What to do
According to the thread on PutSolrContentStream documentation below, in which version was the default value of nifi.provenance.repository.rollover.time changed?

Passage shown below:

Re: Doco, PutSolrContentStream

2022-02-24 Thread Nathan Gough
Hi Dwane,

If possible would you be able to test out the PR here and see if it fixes
your issue? https://github.com/apache/nifi/pull/5727

You can checkout the PR and build the code yourself in the
nifi/nifi-nar-bundles/nifi-solr-bundle/nifi-solr-nar directory or you can
backup your current nifi-solr-nar-1.16.0-SNAPSHOT.nar in the ./nifi/lib
directory and download and replace with the one I built here:
https://easyupload.io/74ujf4.

Thanks,
Nathan


On Fri, Jan 28, 2022 at 12:42 PM Andrew Lim 
wrote:

> Hi Dwane,
>
> Thanks for finding and reporting those documentation errors. I filed a
> Jira [1] to fix those.
>
> It looks like the change to the default value of
> nifi.provenance.repository.rollover.time was made in 1.12.0 [2]. I will see
> if we can improve the docs to give more context to why this was done as
> part of [1].

End of Passage shown.
Data section below:

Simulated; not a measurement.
{"formula": "Sr5Zn2", "space_group": "C2/c", "property": "magnetic moments under pressure", "method": {"name": "r²SCAN, from cells of slightly less and more volume with the shape and atoms relaxed, at 0 K", "program": "dft", "known_error": "In our tests of r²SCAN on three strongly magnetic metals, the net moment's fall with pressure was within 12% of the measured one in two of them, but three times too small in YFe₂, and in 29 crystals whose d ln m/d ln V was 1 or more, another meta-GGA found no magnetic order in half, and typically differed by a factor of two in the rest."}, "notes": ["The remaining notes are on the crystal's structure and ground state.", "r²SCAN can give a metal moments that are too large, or that the real one lacks, and can choose the wrong order."], "caution": "Some of these results are doubtful; see the notes after them.", "values": {"log_moment_slope_with_log_volume": -1.17, "hydrostatic_bulk_modulus_GPa": 16.5}, "structure": {"cell": {"a": 18.84, "b": 7.526, "c": 8.336, "beta": 97.64}, "sites": [["Sr", "4e", 0, 0.0753, 0.25], ["Sr", "8f", 0.0916, 0.3977, 0.9207], ["Sr", "8f", 0.2168, 0.0823, 0.3113], ["Zn", "8f", 0.1115, 0.2026, 0.5794]], "relaxed_in": "r²SCAN", "starting_structure": "a calculated one from the Alexandria database"}, "ground_state": {"method": "r²SCAN", "program": "dft", "energy_above_hull_meV_per_atom": 23, "magnetic_order": "ferromagnetic", "kind_of_order_is_decided_in_this_method": false}, "notes_on_the_results": {"notes": ["With 2% less and more volume (steps of 0.02 in ln V), and the shape and atoms relaxed, in the same magnetic order, the pressure changes by +0.34 and −0.32 GPa, which is a bulk modulus of 16.5 GPa. Each 1% of volume changes a by 0.41%, b by 0.28% and c by 0.31%, and the angles too.", "The integral of the spin density's size, which is 0.33 μB per atom, changes by +2.25% when squeezed and by −2.43% when stretched, so d ln m/d ln V is −1.17. The net moment changes by +0.054 and −0.063 μB per formula unit.", "Its elastic constants didn't settle whether the structure is mechanically stable, and these results are for it with its symmetry kept.", "The remaining notes are on the crystal's structure and ground state.", "The magnetic order is undecided, since a rougher run with opposed spins, which are slight within the atomic spheres, ended near or below parallel spins and wasn't followed up."]}, "run_times": {"this_property": ["r²SCAN relaxation in a fixed cell, 9 runs (14 atoms, 162 k-points, spin-polarised): from 93 s (1 step) to 6.1 min (3 steps) on 16 vCPUs (AMD EPYC), summing to 25 min."]}}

End of Data section.

Answer box
1.12.0